Developed by Zakhor with a handful of graduate students and more than a dozen undergrads over the last eight years, the backpack is finally poised for prime time. And energy audits are far from its only use. In fact, Zakhor had something completely different in mind when she first launched the project in 2007, after an Army Research Office grant sparked her move from creating 3-D models of outdoor environments to modeling and mapping the indoors.
“If you roll back the clock to when I started the project, it was being funded by the Department of Defense for reconnaissance and things like that,” Zakhor says. “And now we’ve moved into other areas.”
To say the least. It’s a testament to the flexibility and robust design of the backpack that it suits so many different applications. Among them: search and rescue (earlier this year, the team tested it on the exterior of a collapsed building in San Mateo); construction (“Before you close off the walls, we want to scan the area to make sure we have documentation of electrical and plumbing,” Zakhor says); and commercial real estate (a walk-through could record valuable information about layout, square footage and other features). The technology could also be used in facilities management and asset tracking (documenting buildings and assets inside for inventory and safety), the gaming industry (virtual walkthrough and navigation of actual buildings) and architecture (recovering floor plans of old buildings without blueprints).
Nick Corso, a graduate student who researches novel algorithms for GPS-free indoor positioning and has been working on the backpack and its companion software since 2010, says he was first attracted to the project because of its potential uses in gaming. “I’m less interested now in the application side than the algorithmic development,” or data processing, he says. “As I started working on it more and more, the technical challenges became more interesting.”
This approach appears central to the backpack’s broad potential. “It could have as many uses as you can dream of,” Zakhor says. The platform is incredibly flexible and can be fitted with various cameras for visual imagery, including infrared, laser scanners for 3-D geometry and assorted air-quality sensors for things like atmospheric pressure, air temperature and carbon dioxide and particulate levels.
“There’s really not a limit, but it does have to remain a wearable backpack. When you add more sensors, you have to provide power to them, which makes it heavier,” Zakhor says. For now, the standard configuration includes less than ten sensors. There’s no fixed price for the setup, either; cameras alone can range from $500 to $5,000.
The unit is equally flexible on the software side. Ongoing development will include the creation of new algorithms to handle all the data pouring in from the hardware. Zakhor says she may also create a scaled-down, handheld device with many of the same core features.
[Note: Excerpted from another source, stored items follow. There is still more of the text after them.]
Relaxed structures: ZrVAl6

One point defect at a time was put into ZrVAl6: Al-on-V antisite; Zr vacancy. The perfect cell has 32 atoms. Its lattice was held, and the atoms relaxed.

A neutral Al-on-V antisite in ZrVAl6 (P4/mmm), 32-atom cell, spin-polarized, relaxed in PBEsol (GPAW):
{"group": "I4/mmm", "cell": {"a": 8.052, "c": 15.661}, "sites": [["Al", "2a", 0, 0, 0], ["Al", "8f", 0.25, 0.25, 0.25], ["Al", "8h", 0.25, 0.25, 0], ["Al", "16n", 0, 0.2502, 0.1184], ["Al", "16n", 0, 0.2516, 0.3838], ["V", "2b", 0, 0, 0.5], ["V", "4c", 0, 0.5, 0], ["Zr", "4d", 0, 0.5, 0.25], ["Zr", "4e", 0, 0, 0.253]]}

A neutral Zr vacancy in ZrVAl6 (P4/mmm), 32-atom cell, spin-polarized, relaxed in PBEsol (GPAW):
{"group": "I4/mmm", "cell": {"a": 8.052, "c": 15.661}, "sites": [["Al", "8f", 0.25, 0.25, 0.25], ["Al", "8h", 0.241, 0.241, 0], ["Al", "16n", 0, 0.2446, 0.1308], ["Al", "16n", 0, 0.253, 0.3688], ["V", "4d", 0, 0.5, 0.25], ["V", "4e", 0, 0, 0.2539], ["Zr", "2b", 0, 0, 0.5], ["Zr", "4c", 0, 0.5, 0]]}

But perhaps no development is more exciting for the team than the grant that Zakhor recently received from the U.S. Advanced Research Projects Agency-Energy (ARPA-E) to commercialize the backpack for a range of uses, including fast building energy audits, facilities management, building documentation and inventory and asset tracking. Zakhor will take a leave of absence over the next academic year to launch a startup with Eric Turner, a graduate student who spent years on the project before graduating this spring, and hopes to introduce the backpack to the architecture, construction and commercial real estate industries. They’re banking that faster and more precise will be an easy sell.